The choice of the European Union for the 2012 Nobel Peace Prize was controversial. The EU is in crisis, and critics are saying that if you do wish to recognize a bunch of eurocrats in Brussels with the world's most prestigious award, now is not the time. Actually, it is the other way around. Precisely because its nature is changing, it is important to remember why the EU was founded in the first place.

Many historians now view the two European wars of the 20th century as a single conflict with a long truce in between. It was about curbing the rising might of Germany, which unsettled the balance of power on the Continent. Germany contended with Britain and France for their colonies and regarded Russia as a potential future rival, which it viewed as a source of raw materials that had to be defeated and dismembered. The three powers buried their differences and formed an anti-German alliance, which survived even the Bolshevik Revolution in Russia.

Adolf Hitler's regime was barbaric, but his war aims, although exaggerated to a monstrous extreme, were similar to the kaiser's.

After 1945, the mission of containing Germany seemed to be accomplished at last. German borders were clipped, ethnic Germans were expelled from central and Eastern Europe, and the country was divided. French President Charles de Gaulle famously quipped that he liked Germany so much that he was happy there were two of them.

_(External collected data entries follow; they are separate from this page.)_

compound & symmetry & functional & result \\
\hline
monoclinic Sn3SrS4 & No. 6 & r2SCAN+rVV10 & maximum phonon frequency 313 cm⁻¹; highest LO phonon frequency at Γ 313 cm⁻¹; arithmetic mean of the phonon frequencies 150 cm⁻¹; Debye characteristic temperature from the first moment of the phonon spectrum 288 K; widest gap in the phonon density of states 0 cm⁻¹; phonon zero-point energy E_ZP 28.0 meV atom⁻¹ \\
tetragonal Al2Au2Ce & No. 129 & r²SCAN & maximum phonon frequency 322 cm⁻¹; arithmetic mean of the phonon frequencies 155 cm⁻¹; Debye characteristic temperature from the first moment of the phonon spectrum 297 K; widest gap in the phonon density of states 121 cm⁻¹; phonon zero-point energy E_ZP 28.8 meV atom⁻¹; specific heat at constant volume at 298 K 0.199 kJ/(kg K) \\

First-principles data

BaCuAlSi2 (space group I-4m2), +1.6% uniaxial strain along [001], other dimensions held; SevenNet-l3i5 (machine-learned potential) (remark: without LO-TO splitting); highest phonon wavenumber at q = 0 (without LO–TO splitting): 295 cm⁻¹
AgInGe2O6 (space group R3, No. 146); r²SCAN+rVV10; enthalpy of formation: -1.47 eV per atom
NbW3 (space group P4/mmm); hybrid DFT (HSE06) (remark: doubtful: it includes the strain energy of another functional's geometry); relative total energy (Fm-3m phase taken as zero): 5.97 meV atom⁻¹
barium yttrium oxide (space group Fd-3m, No. 227); hybrid DFT (HSE06); electron effective mass: 0.46 mₑ
Al4P3As (space group P-4m2, No. 115); rSCAN; mh* (harmonic average over directions): 0.361 mₑ
Mo5NbRh2 (space group P-4m2, No. 115); PET-OMAD-S (machine-learned potential); G_VRH: 85.71 GPa; Young's modulus (Voigt–Reuss–Hill average): 230.5 GPa; stiffness matrix element C11: 428.3 GPa; stiffness matrix element C12: 162.8 GPa; stiffness matrix element C13: 157.0 GPa; stiffness matrix element C33: 417.7 GPa
MgZrNi2 (space group P4/mmm, No. 123); PBEsol+DMFT; largest lasting magnetic moment of any d shell in the paramagnetic regime: 0.066 μB; instantaneous d-shell moment (maximum over sites): 0.986 μB; quasiparticle mass renormalisation: 1.201
MgAg2SnS4 (space group P-42m, No. 111); DFT-PBEsol; bulk modulus K: 61 GPa
BaZn2GeGa (space group I4mm, No. 107); SevenNet-0 (machine-learned potential) (remark: without LO-TO splitting); highest phonon wavenumber at q = 0 (without LO–TO splitting): 130 cm⁻¹
Sr2SeTe (space group R-3m, No. 166); DFT-PBEsol; calculated min. direct gap: 2.263 eV
tetragonal SiS2 (space group I-42d), +0.8% biaxial strain in the (110) plane; PET-OMAD-S+D3(BJ) (machine-learned potential); cell volume per atom: 20.4 Å^3/atom; vs measured: unstrained SiS2 (I-42d): volume 21.34 Å³/atom (diffraction)
Zr2Ti2PbAs (space group I4mm, No. 107), in the Zr2Ti2PbSb lattice; DFT (r2SCAN) (remark: without LO-TO splitting); highest phonon wavenumber at q = 0 (without LO–TO splitting): 275 cm⁻¹
Hf2CuIn (space group P4/mmm); DFT (r2SCAN); cell volume per atom: 18.9 Å^3/atom
stannite-type CuMn2InSe4 (space group I-42m); hybrid DFT (HSE06) (remark: without LO-TO splitting); highest phonon wavenumber at q = 0 (without LO–TO splitting): 221 cm⁻¹
CsRbSn2O3 (space group R-3m), -2.4% biaxial strain in the (10-10) plane, other dimensions held; hybrid DFT (HSE06); average nearest-neighbor distance: 2.338 Å; shortest Sn–neighbor distance in the first coordination shell: 2.035 Å; maximum first-shell Sn–neighbour separation r_max: 2.048 Å
BaNiSn3 (space group I4mm, No. 107), biaxially strained by -2% in the (001) plane; hybrid DFT (HSE06) (remark: without LO-TO splitting); highest phonon wavenumber at q = 0 (without LO–TO splitting): 198 cm⁻¹
Ti2NbAl3 (space group Cmmm, No. 65); OFR2; cell volume per atom: 16.0 Å^3/atom
Pb5SSeTe3 (space group R3m, No. 160); DFT-PBEsol (remark: doubtful); mh* (harmonic average over directions): 0.106 mₑ
Ti2Pt2InSb (space group I-42d, No. 122); AM05; calculated bandgap: 0.72 eV
CdHg4Se3Te2 (space group Cm, No. 8); SevenNet-l3i5 (machine-learned potential); enthalpy of formation: -0.25 eV per atom
SrNi2Si2N (space group I4/mmm), +2% uniaxial strain along [100]; DFT-PBEsol; cell volume per atom: 14.4 Å^3/atom
Ba3As2Sb (space group P-62m, No. 189); DFT-PBEsol; lowest zone-center optical phonon frequency (negative if imaginary): 46.65 cm⁻¹; Tr(κL)/3 at 300 K: 1.217 W m⁻¹ K⁻¹; lattice contribution to the thermal conductivity normal to the c axis at 300 K: 1.316 W m⁻¹ K⁻¹; c-axis component of the lattice thermal conductivity tensor at 300 K: 1.020 W m⁻¹ K⁻¹; lattice thermal conductivity (κxx + κyy + κzz)/3 at 300 K with one isotope per element: 1.219 W m⁻¹ K⁻¹
SrYCd4 (space group I-4m2, No. 119); DFT (r2SCAN) (remark: doubtful: two programs disagree under PBEsol); theoretical density: 6.132 g/cm^3
CdZnGe (space group Cmcm, No. 63); hybrid DFT (HSE06) (remark: doubtful: it relaxed to a cell whose proportions differ from the given one's by over 8%; without LO-TO splitting); highest phonon wavenumber at q = 0 (without LO–TO splitting): 245 cm⁻¹
EuSn2 (space group P-3m1, No. 164); PBEsol+SOC; electronic DOS in a window of about ±0.4 eV centered on the Fermi energy: 1.454 states/eV per atom; maximum local spin moment: 6.561 μB; maximum absolute local orbital moment: 0.208 μB
Bi2GeSb2Te7 (space group P-3m1); r²SCAN+rVV10; calculated min. direct gap: 0.540 eV
RbKSe5 (space group Cm, No. 8); DFT-PBEsol; a-axis length: 10.53 Å; cell length b: 8.388 Å; unit cell dimension c: 5.144 Å; theoretical density: 4.283 g/cm^3; average nearest-neighbor distance: 2.709 Å; lattice parameter β (conventional cell): 117.5 °
Sc2AgZn (space group Cmcm, No. 63); DFT-PBEsol (remark: without LO-TO splitting); highest phonon wavenumber at q = 0 (without LO–TO splitting): 226 cm⁻¹
CaYPd2 (space group P4/mmm, No. 123); DFT-PBEsol; enthalpy of formation: -0.77 eV per atom
Rb2Ag2TiSe4 (space group C222, No. 21), in the K2Ag2TiSe4 lattice; hybrid DFT (HSE06); calculated min. direct gap: 2.434 eV
monoclinic lanthanum niobate, biaxially strained by +1% in the (010) plane; r²SCAN+D3(BJ)-ATM; calculated bandgap: 4.29 eV; vs measured: unstrained LaNbO4 (monoclinic fergusonite, C2/c): band gap 4.35 eV (powder, UV-vis diffuse reflectance)
TaV2Mo5 (space group I4/mmm, No. 139); PET-OMAD-S (machine-learned potential); lowest zone-center optical phonon frequency (negative if imaginary): 140.1 cm⁻¹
DFT results

We ran DFT (PBEsol) on cubic Y6InBiO2 [Fm-3m] (+1% uniaxial strain along [110], other dimensions held) and found that its minimum optical phonon frequency ω_min at the Γ point (imaginary modes negative) is 65.12 cm⁻¹.
When tetragonal Li2CdI4 [P-42m] is calculated with DFT (r2SCAN), the minimum optical phonon frequency ω_min at the Γ point (imaginary modes negative) is 39.81 cm⁻¹.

First-principles data

Calculations on LuBiS3 (space group Pnma) with r²SCAN yield an energy of formation of -1.29 eV/atom.
Calculations on Lu3Rh2Cd (space group P4/mmm) with r2SCAN+rVV10 yield an energy of formation of -0.79 eV/atom.
Calculations on LaCo2 (space group P6/mmm) with r²SCAN yield an energy of formation of 0.01 eV/atom.
With r2SCAN+rVV10, we obtain for lithium thioantimonate (space group Pmn21) an energy of formation of -0.99 eV/atom.
With r²SCAN, we obtain for zinc-blende CdS (space group F-43m) an energy of formation of -0.81 eV/atom. Measurements on it find a formation enthalpy of -147.6 kJ/mol (powder, 298 K, oxide melt drop solution calorimetry).
With r2SCAN+rVV10, we obtain for Zn3N2 (space group Ia-3) an energy of formation of -0.07 eV/atom. In the lab, Zn3N2 (Ia-3) shows a formation enthalpy of -22.2 kJ/mol (cubic D5_3 type, 298 K).
Calculations on VMoO2 (space group R-3m) with r²SCAN yield an energy of formation of -1.51 eV/atom.
With r²SCAN, we obtain for RuAsTe (space group P21/c) an energy of formation of -0.47 eV/atom.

Ta3Pd2Zn (space group P4mm)
functional: MGGAC
density of states within about 0.2 eV of the Fermi level: 0.691 states/eV per atom

Ir2CoNi (space group C2/m), +1.5% uniaxial strain along [100]
functional: DFT (r2SCAN)
net magnetic moment: 0.96 μB/atom

Zn₃Al₂S₅Se (space group #146), (0001) plane strained biaxially by -1.5%
functional: RS-DDH
theoretical smallest direct gap: 3.901 eV

Ti4Co7Ni (space group P2/m), at 5 GPa
functional: DFT (r2SCAN)
remark: without LO-TO splitting
highest zone-center phonon frequency: 406 cm-1

Nb₂PdSi₂ (space group #71), uniaxial strain ε = -0.75% along [100]
functional: DFT (PBEsol)
theoretical band gap: 0.00 eV

GaAl₆As₇ (space group #160)
functional: DFT (PBEsol)
elastic constant C13: 37.22 GPa
elastic constant C33: 141.0 GPa
elastic constant C44: 35.32 GPa
Poisson's ratio (Hill average): 0.265
Vickers hardness (empirical estimate): 6.050 GPa
longitudinal speed of sound in a polycrystal: 5.646 km/s

ZrMoSi₆ (space group #123), at the lattice parameters of ZrMoAl₆
functional: BEEF-vdW
density of states within about 0.2 eV of the Fermi level: 0.664 states/eV per atom
spin polarisation near the Fermi level: -6.82 %
largest spin moment on one atom: 0.486 μB

NaCaLuH₆ (space group #174), (0001) biaxial strain, ε_∥ = -1.5%, ε_⊥ = 0
functional: PBEsol+SOC
theoretical band gap: 2.94 eV

CaMgBiH (space group #129)
functional: SevenNet-l3i5 (machine-learned potential)
lowest optical phonon at the zone centre (negative if imaginary): 35.74 cm⁻¹

NbRuP (space group #216)
functional: PET-OMat-S+D3(BJ) (machine-learned potential)
shear modulus (Hill average): 73.29 GPa
Young's modulus (Hill average): 196.9 GPa
elastic constant C11: 281.1 GPa
elastic constant C12: 173.9 GPa
elastic constant C44: 90.34 GPa
Poisson's ratio (Hill average): 0.343

PdPtNi₂Ge₂ (space group #99)
functional: hybrid DFT (HSE06)
remark: doubtful: it includes the strain energy of another functional's geometry
formation energy: -0.54 eV/atom

Mg₂NiAg₃ (space group #166)
functional: PET-OMat-S (machine-learned potential)
volume: 18.0 Å³/atom

IrPt (space group Pm-3m)
functional: hybrid DFT (HSE06)
remark: without LO-TO splitting
highest zone-center phonon frequency: 144 cm-1

Zn2Al2Se5 (space group P-3m1)
functional: SCAN
mean electron effective mass: 0.31 m_e

YAu₅As (space group #123)
functional: HISS
theoretical band gap: 0.00 eV

TaCu₂Al (space group #225)
functional: optB88-vdW
formation energy: 0.00 eV/atom

CaMnCoP₂ (space group #119)
functional: hybrid DFT (HSE06)
lowest optical phonon at the zone centre (negative if imaginary): 195.4 cm⁻¹

LuHAt₂ (space group #194), pressure: 2 GPa
functional: HSE06+D3
theoretical band gap: 3.09 eV

VPd₆In (space group #123)
functional: DFT (r2SCAN)
density of states within about 0.2 eV of the Fermi level: 0.618 states/eV per atom
spin polarisation near the Fermi level: 37.88 %
largest spin moment on one atom: 1.514 μB

W₂RuPt (space group #123)
functional: MS2
mean Fermi velocity: 6.406 10⁵ m/s

Sn4SSe2Te (space group P2/m)
functional: PET-MAD-S 1.6 (machine-learned potential)
volume: 28.1 Å³/atom

BeCdGeS₃O (space group #1)
functional: DFT (PBEsol)
bulk modulus: 60 GPa

Na6S2Se (space group I4/mmm)
functional: PET-OMat-S (machine-learned potential)
shear modulus (Hill average): 14.57 GPa
Young's modulus (Hill average): 36.37 GPa
elastic constant C11: 43.04 GPa
elastic constant C12: 14.43 GPa
elastic constant C13: 13.83 GPa
elastic constant C33: 46.17 GPa

TiRu₂Si (space group #225)
functional: MS-B86bl
volume: 13.3 Å³/atom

While East Germany was an occupied country whose government was controlled from Moscow, it was European economic and political integration that contained the more populous western part. Germany regained sovereignty, rebuilt its economy and even remilitarized within the confines of an expanding and solidifying united Europe, something West German leaders never tired of stressing.

When the Soviet empire crumbled and an opportunity for reunification arose, the Bonn government first went to its Western partners to get their assent. The price extracted from it by France was deeper integration, culminating with the creation of the single currency.

The euro has been good for Germany. German companies could sell their goods to Italy, Spain, Greece and even France, but those countries could no longer devalue their currencies to cut imports. Instead, they borrowed to pay for their consumption binge. Now, an ensuing fiscal crisis has made Germany the lender of last resort, propelling it into the driver's seat. The longer the eurozone crisis drags on, the more Germany will dominate the Continent.

Looking at the map of Europe, it becomes clear that with minor variations, it looks much like it did in early 1941, before Germany invaded the Soviet Union. Britain is out of the eurozone, and so are Switzerland and Sweden, two major neutral countries in World War II. The eurozone and Eastern Europe are under German sway, even if it now dominates by peaceful means and without Hitler's fascist ideology.

To complete the picture, Russia has lost its former empire and has become deindustrialized and weak. It supplies Germany with oil, gas and other commodities, albeit voluntarily and, for the time being, at very high prices.

U.S. financier George Soros wrote recently in the New York Review of Books that the eurozone is now in danger of splitting permanently into creditor and debtor nations, with one class dictating conditions to the other. It is important in this regard to reassert not only the peaceful nature of the European integration project but also its vision of an economic and financial union that brings prosperity to all its members.

Alexei Bayer, a native Muscovite, is a New York-based economist.